University of California, Riverside

Department of Electrical and Computer Engineering



Nature Nanotech News Highlighted Transistors Built at UCR Electrical Engineering Department


Nature Nanotech News Highlighted Transistors Built at UCR Electrical Engineering....
 

Nature nanotechnology news highlighted novel low-noise top-gate graphene transistors built at the Department of Electrical Engineering, University of California - Riverside (UCR). A team of researchers led by an electrical engineering professor Alexander Balandin designed, built and demonstrated the first top-gate single-atomic-layer graphene transistor, which satisfies the low-noise requirements for practical applications in electronics and communications. A set of transistors were fabricated at UCR clean room using the electron beam lithography and atomic layer deposition from graphene, a single atomic layer of carbon atoms bound in honeycomb lattice. These devices were tested both in the Nano-Device Laboratory (NDL) of professor Balandin and in the Center for Integrated Electronics of the Rensselaer Polytechnic Institute (RPI). The transistors, which were built by PhD candidate Guanxiong Liu, had a "conventional" bottom gate and, in addition to it, a top gate separated from the graphene channel by a special electric insulator - hafnium oxide - recently introduced by the electronic industry in conventional transistors. In a set of tests at RPI, conducted by the top noise experts, it was determined that the single-atomic-layer graphene transistors designed and built at NDL had unusually low levels of the electronic flicker noise.

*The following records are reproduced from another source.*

# Approximate values from a learned model for materials that may not exist

compound & symmetry & system & method & remark & result \\
\hline
amorphous B55Sb45 oxynitride with 77% N & - & - & ML-r2SCAN+rVV10 & a learned potential made the glass & density 4.3 g/cm³ \\
Ni3Si/SiGe (110) contact & - & - & ML-r2SCAN with HSE06 band edges & this method failed a lab check & electron barrier 0.7 eV \\
Sc3Ir/Al2O3 gate stack, with 4.5 interfacial O atoms per nm² & - & - & ML-DFT (r2SCAN) & a learned potential made the glass & unrelaxed work of separation 3.2 J/m² \\
Sc2Pt/AlN (000-1) contact & - & - & ML-DFT (r2SCAN) & - & interface energy 1.3 J/m² \\
S3Ge & P-4m2 & S migration by the vacancy mechanism, path: the easiest & ML-r2SCAN on a learned potential's paths & - & migration barrier 0.8 eV \\
Sn3Pt/ZrO2 gate stack & - & - & ML-DFT (r2SCAN) & a learned potential made the glass & unrelaxed work of separation 0.5 J/m² \\
a-Al-Ba-Ge-O (cation ratio Al:Ba:Ge = 47:37:16) & - & - & ML-r2SCAN+rVV10 & a learned potential made the glass & density 4.2 g/cm³ \\
GaN channel with an In2Hf2O7 dielectric & - & - & ML-r2SCAN with hybrid band edges & a learned potential made the glass; this method failed a lab check & electron barrier -0.2 eV \\
Ba2SrAs2 & Ibam, orthorhombic & - & ML-r2SCAN+rVV10 & - & hole mass 0.5 m_e \\
Ta25Ge2C3(121) & P4/m, tetragonal & - & ML-DFT (r2SCAN) & - & surface energy 2.7 J/m2 \\
Bi3YSe6(11-22) & P-62c, hexagonal & - & ML-r2SCAN+rVV10 & - & ionization potential 5.4 eV \\
tetragonal TiAl3 (001) deposited on cubic KF (100), fit 2 & - & - & ML-r2SCAN+rVV10 with HSE06 band edges & this method failed a lab check & electron barrier 1.4 eV \\
BaCuTeO6 & P312, trigonal & Cl dopant on an O site & ML-hybrid DFT (HSE06) & further charges may be stable & transition level above valence band (0/-1) 1.9 eV \\
a-Hf-Zr-Ga-O (cation ratio Hf:Zr:Ga = 66:22:12) & - & - & ML-r2SCAN with HSE06's shift & a learned potential made the glass; this method failed a lab check & predicted Tauc gap 5.3 eV \\
Zr2GeTe2 & R-3m & - & ML-r2SCAN+D4 & - & formation energy -1.0 eV/atom \\
TiV3O9 & C2/m, monoclinic & - & ML-r2SCAN, with HSE06's ε∞ & - & static dielectric constant 27 \\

For any transistor to be useful for communications or information processing, the level of the electronic low-frequency noise, also referred as flicker noise, has to be reduced to an acceptable level. Although modern electronic devices such as cell phones operate at very higher frequencies, the low-frequency noise is extremely important. Due to unavoidable non-linearity in devices, the low-frequency noise up-converts to higher frequency, and contributes to the phase noise of the system, thus limiting its performance. The results obtained in UCR and RPI are crucial for practical applications of graphene.  

GuanxiongLiu

Photo: Guanxiong Liu, PhD candidate in Balandin group, who built the advanced graphene transistors, sits in front of Raman spectrometer, which was used to verify the number of atomic layers in graphene materials.